Ecuadorian payments infrastructure company Kushki has raised $100 million in an extension to its Series B round, more than doubling its valuation to $1.5 billion.
The startup had raised $86 million in the first tranche of the financing in June of 2021 at a post-money valuation of $600 million. It has raised nearly $200 million since its 2017 inception, according to Crunchbase.
Raising an extension as opposed to a new round made more sense because it was the same investors doubling down, according to CEO and co-founder Aron Schwarzkopf. Those backers include Kaszek Ventures, Clocktower Ventures, SoftBank Latin America Fund and DILA Capital, among others.
“Since then, we have just gotten more ambitious and continued to grow so we needed more money to fuel more growth,” Schwarzkopf said in an interview with TC. “The only things that changed were the economics and speed of business.”
The raise comes after a year in which Kushki saw 200% revenue growth, he said, declining to reveal hard revenue figures. It also follows a quarter in which the company grew by 100% year over year.
Put simply, Kushki aims to help make it easier, cheaper and more secure for businesses across LatAm to send and receive/process digital payments. Specifically, it enables LatAm businesses to accept payments globally and receive money in their local currency. The end goal is to help these businesses — such as digital banks — grow faster online and drive consumer adoption of digital payments. At the same time, Kushki claims its infrastructure can help boost acceptance rates and reduce fraud.
In more technical speak, Kushki has developed an API that gives businesses a way to interact with “all the information” they need to integrate its payment technology to their business.
Kushki has “hundreds” of customers, including Telefónica, Claro, Credijusto, Colombian on-demand delivery unicorn Rappi, Santander and others.
Payment infrastructure has continued to be resilient despite a global venture slowdown and challenging macroenvironment, and Kushki is no exception. And in Latin America in particular, Schwarzkopf believes, “it’s very low tech, usually very fragmented and unstandardized.”
“I’m not saying we are completely impervious to the downturns but the problem we’re tackling is so, so big right now and what we’ve been able to conquer is so small compared to that,” Schwarzkopf told TC. “The problem is so big in LatAm, that regardless of whether NASDAQ goes up or down, payments in Latin America will continue to trend up. What we’re building is like a gigantic pillar, not only for us, but for other companies that are building on top of us.”
Today, the startup operates in five countries: Ecuador, Mexico, Peru, Colombia and Chile. Its team of 750 employees, up from just over 100 in mid-2020, is composed of 70% product and engineering staff, and the company has offices located all over the world, with staff located in the U.S., Europe, APAC and Brazil. The company plans to use the capital primarily to advance on its mission to develop “a modern payment infrastructure for Latin America that facilitates payment transactions of any type in any country.”

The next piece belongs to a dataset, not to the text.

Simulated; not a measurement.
{"step": "Mo(PhMe)2* → Mo(PhMe)* + PhMe*", "abbreviations": {"PhMe": "toluene, C7H8"}, "face": "Mo(110)", "about": "Part of a network of reactions for the thermal atomic layer deposition of Mo on itself. The slab was cut from the crystal at rev-vdW-DF2's lattice (a = 3.149 Å), and is 6.7 Å thick, with its lowest 50% of atoms held. In rev-vdW-DF2's tests of this slab with Cl, CO and an adatom, a finer k-mesh than the energies' moved an energy of adsorption by up to 0.03 eV (1.5%), a wider cell (where the site was the same) by 0.02 eV (0.8%), and more held layers by 0.02 eV (0.9%), where the percentages are of those energies' mean size. ", "method": "Plane-wave PAW DFT in our DFT code. rev-vdW-DF2 made the structures and vibrations, from starts that learned potentials proposed, and r²SCAN+rVV10, optB88-vdW and RPBE are single points on those structures. optB88-vdW is close kin to rev-vdW-DF2, so their agreement shows little, and RPBE has no dispersion, so it binds large fragments too weakly. A star marks what is adsorbed. Each fragment is alone in its cell on a clean face, where a film that grows is crowded and rough. Energies are electronic, with no zero-point energy unless they say so. The slab is Mo100, with its lowest 50 atoms held, in a cell of 1.75 nm² by 27.5 Å, with a dipole correction. Its k-mesh is 2×2 shifted for structures and 3×3 for energies, which are extrapolated from a Gaussian smearing of 0.2 eV. Each energy had a search for lower electronic states. rev-vdW-DF2's also tested for a magnet, and the other methods have spin only where it found one. Reactants and products are each at their lowest found, and apart, from runs that aren't among those timed here. For a metal complex that any cycle doses, a whole silane, H2, O2, O3 and N2O, that is only among the forms in which it lands from the gas. Free molecules and solids were relaxed in rev-vdW-DF2 too, in cells and meshes of their own, and each method has one cutoff for them and the slab. Atoms count as bonded within 1.22 times the sum of their covalent radii plus 0.1 Å, and hollows of different stacking aren't told apart.", "search": "The learned potential PET-MAD began 64 scans, and refined the lowest. Another learned potential climbed from 32 copies of the lowest tops. DFT tried 4 of the lowest paths, and a lower one may exist. Moves between sites and conformers are taken to be faster than the step. One calculator jumped between all these structures, which is the likely cause of any warning on its trajectory's energy.", "known_errors": ["Against 15 barriers of small molecules on Ru, Rh, Ir and NiAl, derived from measurements (three are those of functionals that match molecular beams, one of them RPBE), the mean absolute error was 0.41 eV (46% of the mean size) in rev-vdW-DF2, 0.50 (55%) in r²SCAN+rVV10, 0.35 (39%) in optB88-vdW and 0.16 (18%) in RPBE. On average rev-vdW-DF2 put the 7 from the gas 0.56 eV (77%) too low, the 5 splittings on the surface 0.29 eV (31%) too low and the 3 recombinations 0.28 eV (22%) too high. In rev-vdW-DF2, 29 differences between them of over 0.2 eV (0.87 on average) were 58% off, and 86% had the right sign. So rev-vdW-DF2 missed our pass mark (0.2 eV and 25%, with differences under 50% off and 85% right in sign). RPBE met it. Trends between faces are barely tested. No measured case had a halogen, a precursor or a large ligand, or was on Mo or a silicide.", "In all 26 whole reactions that were checked against tabulated enthalpies (of metal halides, carbonyls and RuO₄), all four methods put the way from the gaseous precursor to the film too far uphill, by a mean 1.6 to 1.9 eV a molecule (47% to 57% of the mean size). Their spread doesn't show this error, and how it's shared among the steps is unknown.", "A random 162 steps were searched again on PET-MAD alone, about three times as hard and from another seed. In rev-vdW-DF2 its top was over 0.1 eV lower (about 14% of a typical barrier) in 24, and that much higher in 11. Only 10 of the lower ones were converged saddles that lead to the products, and those were at most 0.5 eV lower.", "As a test of the program alone, VASP made r²SCAN+rVV10 single points on the same structures for 83 steps of smaller fragments without spin. Its barriers differed from our DFT code's by a mean 0.003 eV (0.5% of their mean size), and by at most 0.01."], "outcome": "On the lowest proposed path DFT couldn't converge this step's saddle, so the barrier is only an estimate, which may be too high or too low. The top is no stationary point: DFT relaxed it with its reacting coordinates held where PET-MAD's path was highest. Its distances from the slab were held too, as a first relaxation slid away from that point or was otherwise unsound. On clean faces, in 21 hard steps whose saddle did converge, such tops missed it by a mean 0.23 eV (26% of their mean barrier) in rev-vdW-DF2, from 0.6 eV too low to 0.7 too high. Those with no saddle may do worse.", "top_above_the_reactants_eV": {"rev-vdW-DF2": 1.12, "r²SCAN+rVV10": 1.13, "optB88-vdW": 1.14, "RPBE": 1.05, "range": "0.09 eV, 8% of their mean size (0.02 eV without RPBE)"}, "top_above_the_free_molecule_eV": {"rev-vdW-DF2": -0.93, "r²SCAN+rVV10": -1.21, "optB88-vdW": -0.8, "RPBE": 1.09, "range": "2.30 eV, 228% of their mean size (0.41 eV without RPBE)", "signs": "differ"}, "reaction_energy_eV": {"rev-vdW-DF2": -3.32, "r²SCAN+rVV10": -3.57, "optB88-vdW": -3.19, "RPBE": -2.29, "range": "1.28 eV, 41% of their mean size (0.38 eV without RPBE)", "signs": "agree"}, "rates": {"about": "By transition-state theory, at kT/h over the highest in free energy of the top and the two sides, with no tunnelling, diffusion or count of equivalent paths. Where two fragments meet, a constant is per site, and is to be multiplied by both coverages. The adsorbate's atoms vibrate harmonically on a rigid slab, with imaginary modes and those under 50 cm⁻¹ raised to that, which understates the entropy of what is loosely bound.", "°C": [200, 300, 400], "forward": {"rev-vdW-DF2_zero_point_change_to_the_top_eV": -0.03, "rev-vdW-DF2_prefactor_over_the_top_at_300_°C_per_s": "6.3e+11", "log10_rate_constant_per_s": {"rev-vdW-DF2": [0.2, 2.2, 3.6], "r²SCAN+rVV10": [0.1, 2.1, 3.5], "optB88-vdW": [0.0, 2.1, 3.5], "RPBE": [1.0, 2.9, 4.2], "range": [1.0, 0.8, 0.7], "range_without_RPBE": [0.2, 0.1, 0.1]}}, "backward": {"rev-vdW-DF2_zero_point_change_to_the_top_eV": 0.06, "rev-vdW-DF2_prefactor_over_the_top_at_300_°C_per_s": "8.7e+12", "log10_rate_constant_per_s": {"rev-vdW-DF2": [-35.0, -26.7, -20.8], "r²SCAN+rVV10": [-37.7, -28.9, -22.7], "optB88-vdW": [-33.8, -25.7, -19.9], "RPBE": [-23.2, -16.9, -12.5], "range": [14.5, 12.0, 10.2], "range_without_RPBE": [3.9, 3.2, 2.8]}}, "from_the_gas": {"about": "Of an ideal gas that is trapped at every collision, and then either leaves or takes this step, on 15 sites a nm².", "collisions_per_site_and_s_at_10_Pa": [4800.0, 4400.0, 4000.0], "log10_chance_per_collision": {"rev-vdW-DF2": [0.0, 0.0, 0.0], "r²SCAN+rVV10": [0.0, 0.0, 0.0], "optB88-vdW": [0.0, 0.0, 0.0], "RPBE": [-16.3, -14.4, -13.1], "range": [16.3, 14.4, 13.1], "range_without_RPBE": [0.0, 0.0, 0.0]}}}, "in_rev-vdW-DF2": {"apart": {"Mo(PhMe)2*": "C to 1 Mo (×3); C to 3 Mo; C to 2 Mo", "Mo(PhMe)*": "Mo to 4 Mo; C to 1 Mo (×4); C to 2 Mo (×2)", "PhMe*": "C to 1 Mo (×3); C to 2 Mo (×2); C to 3 Mo"}, "along_the_path": {"before": {"eV_against_the_top_on_the_structures_mesh": -0.95, "parting_Mo1–C13_Å": 2.22, "bonded": "C to 1 Mo (×4); C to 3 Mo"}, "top": {"eV_against_the_top_on_the_structures_mesh": 0.0, "parting_Mo1–C13_Å": 2.17, "bonded": "C to 1 Mo (×3); C to 2 Mo (×2); C to 3 Mo"}, "after": {"eV_against_the_top_on_the_structures_mesh": -3.8, "parting_Mo1–C13_Å": 4.15, "bonded": "Mo to 4 Mo; C to 1 Mo (×3); C to 2 Mo (×2); C to 3 Mo"}}, "at_the_top": {"bonds_to_the_slab_Å": {"C6–Mo(s)": [2.12], "C7–Mo(s)": [2.44, 2.46], "C9–Mo(s)": [2.18], "C11–Mo(s)": [2.42, 2.48], "C13–Mo(s)": [2.23], "C15–Mo(s)": [2.38, 2.43, 2.66]}, "own_bonds_Å": {"C2–C6": 1.51, "C6–C7": 1.47, "C7–C9": 1.47, "Mo1–C11": 2.32, "C9–C11": 1.49, "C11–H12": 1.14, "Mo1–C13": 2.17, "C11–C13": 1.5, "C6–C15": 1.49, "C13–C15": 1.5, "Mo1–C21": 2.21, "C17–C21": 1.5, "Mo1–C22": 2.2, "C21–C22": 1.43, "Mo1–C24": 2.22, "C22–C24": 1.44, "Mo1–C26": 2.32, "C24–C26": 1.43, "Mo1–C28": 2.19, "C26–C28": 1.42, "Mo1–C30": 2.18, "C21–C30": 1.43, "C28–C30": 1.44}, "bader_charge_e": -1.03, "bader_charges_e": {"Mo1": 1.11, "C2": 0.04, "C6": -0.17, "C7": -0.23, "C9": -0.26, "C11": -0.41, "C13": -0.36, "C15": -0.31, "C17": 0.04, "C21": -0.09, "C22": -0.15, "C24": -0.15, "C26": -0.12, "C28": -0.16, "C30": -0.15}, "work_function_eV": {"clean": 4.84, "with_it": 4.04}, "d_band_centre_of_the_bonded_atoms_when_clean_eV": -0.2, "largest_move_of_a_slab_atom_Å": 0.12, "wavenumbers_cm-1": "32 35 46 67 82 90 111 129 155 195 211 217 253 281 308 314 318 353 374 392 412 436 451 464 499 510 521 566 579 592 614 659 680 710 768 771 775 780 799 823 827 834 851 869 897 950 955 964 986 989 997 1011 1016 1033 1036 1110 1111 1116 1170 1185 1196 1227 1250 1264 1279 1339 1351 1360 1364 1388 1403 1410 1426 1433 1435 1458 1468 2508 2766 2786 2877 2929 2938 2969 2979 2988 3005 3009 3079 3083 3089 3099 3105", "structure_Å": "Mo1 0.00 0.00 4.19; C2 3.98 -1.74 3.17; H3 3.66 -1.62 4.22; H4 4.99 -1.31 3.06; H5 4.05 -2.82 2.95; C6 3.00 -1.07 2.24; C7 2.97 0.40 2.14; H8 3.86 0.89 2.56; C9 1.74 1.20 2.21; H10 1.74 2.13 2.80; C11 0.45 0.49 1.98; H12 -0.53 1.08 2.13; C13 0.45 -0.97 2.30; H14 -0.51 -1.52 2.13; C15 1.70 -1.71 1.93; H16 1.67 -2.78 2.24; C17 0.34 -3.34 4.72; H18 1.42 -3.39 4.52; H19 -0.20 -3.65 3.80; H20 0.10 -4.09 5.49; C21 -0.07 -1.98 5.18; C22 -1.41 -1.49 5.00; H23 -2.12 -2.06 4.40; C24 -1.78 -0.19 5.49; H25 -2.78 0.19 5.29; C26 -0.87 0.58 6.27; H27 -1.14 1.59 6.57; C28 0.50 0.17 6.32; H29 1.25 0.81 6.78; C30 0.87 -1.13 5.84; H31 1.90 -1.47 5.95; Mo(s) 3.15 -0.96 0.12; Mo(s) 2.22 1.58 0.11; Mo(s) -0.54 1.58 -0.02; Mo(s) 0.40 -1.00 0.07; Mo(s) 1.35 -3.55 0.04"}}, "notes": ["Mo(PhMe)2* is taken as it lands from the gas, with no full bond from its Mo to the slab. A form with one may be much lower, and may be the one in which it lands on another face.", "Whatever has over nine atoms other than H is in a wider cell than the rest. Each energy is taken against its own cell's clean slab."], "doubts": ["Some of these results are doubtful; see the notes after them."], "notes_on_the_results": {"doubts": ["The parts are still bonded at this estimated top, and DFT didn't show that the rest of the way is lower."]}, "run_times": ["a search for a fragment's poses with the learned potential PET-MAD (131 atoms): 1,387 s on 16 vCPUs (AMD EPYC).", "a search for a step's saddles with the learned potential PET-MAD (131 atoms): 6,162 s on 16 vCPUs (Intel Xeon).", "rev-vdW-DF2 search for a saddle and its ends in our DFT code, with the learned potential PET-MAD choosing the steps (131 atoms): 39,245 s on 16 vCPUs (Intel Xeon).", "rev-vdW-DF2 relaxation of a slab in our DFT code (100 atoms): 112 s on 16 vCPUs (AMD EPYC).", "rev-vdW-DF2 single point on a slab in our DFT code, with a search for lower electronic states, 2 runs (100 atoms): 46 to 698 s each on 16 vCPUs (AMD EPYC).", "r²SCAN+rVV10 single point on a slab in our DFT code, with a search for lower electronic states, 2 runs (100 to 131 atoms): 342 to 685 s each on 16 vCPUs (AMD EPYC, Intel Xeon).", "optB88-vdW single point on a slab in our DFT code, with a search for lower electronic states, 2 runs (100 to 131 atoms): 82 to 171 s each on 16 vCPUs (AMD EPYC).", "RPBE single point on a slab in our DFT code, with a search for lower electronic states, 2 runs (100 to 131 atoms): 78 to 134 s each on 16 vCPUs (AMD EPYC, Intel Xeon).", "searches for saddles and their ends with a learned potential, and not DFT (131 atoms): 16 s on one shared H100.", "rev-vdW-DF2 relaxation of a held top in our DFT code, with the learned potential PET-MAD choosing the steps (131 atoms): 771 s on 16 vCPUs (Intel Xeon).", "rev-vdW-DF2 single point on a slab in our DFT code, with a search for lower electronic states (131 atoms): 959 s on 32 vCPUs (Intel Xeon).", "a run of our DFT code that needed more memory, 6 runs (131 atoms): 459 to 2,497 s each on 16 vCPUs (AMD EPYC, Intel Xeon).", "rev-vdW-DF2 force constants of an adsorbate by finite differences in our DFT code, 6 runs (131 atoms): 1,576 to 5,751 s each on 32 vCPUs (Intel Xeon)."]}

“We believe Kushki is just getting started in its mission to connect LatAm with efficient digital payments,” said Hernan Kazah, managing partner at Kaszek, in a written statement. The firm first invested in the company’s Series A round in early 2020.
Latin American startups have been the recipients of an increasing amount of interest, and venture dollars, in recent years. One of the biggest differences between startups in the region, though, and those in the U.S., in Schwarzkopf’s view, is that Latin American startups have often demonstrated significantly more traction than their foreign counterparts at lower valuations.
“A lot of payments companies in the United States have a small portion of what we have in terms of revenue, but have five to 10 times the valuation that we have,” he told TC.
Just last month, São Paulo–based Dock, which operates a full-stack payments and digital banking “platform” across LatAm, raised $110 million in a growth funding round led by U.K.-based Lightrock and Silver Lake Waterman, bringing its valuation to over $1.5 billion.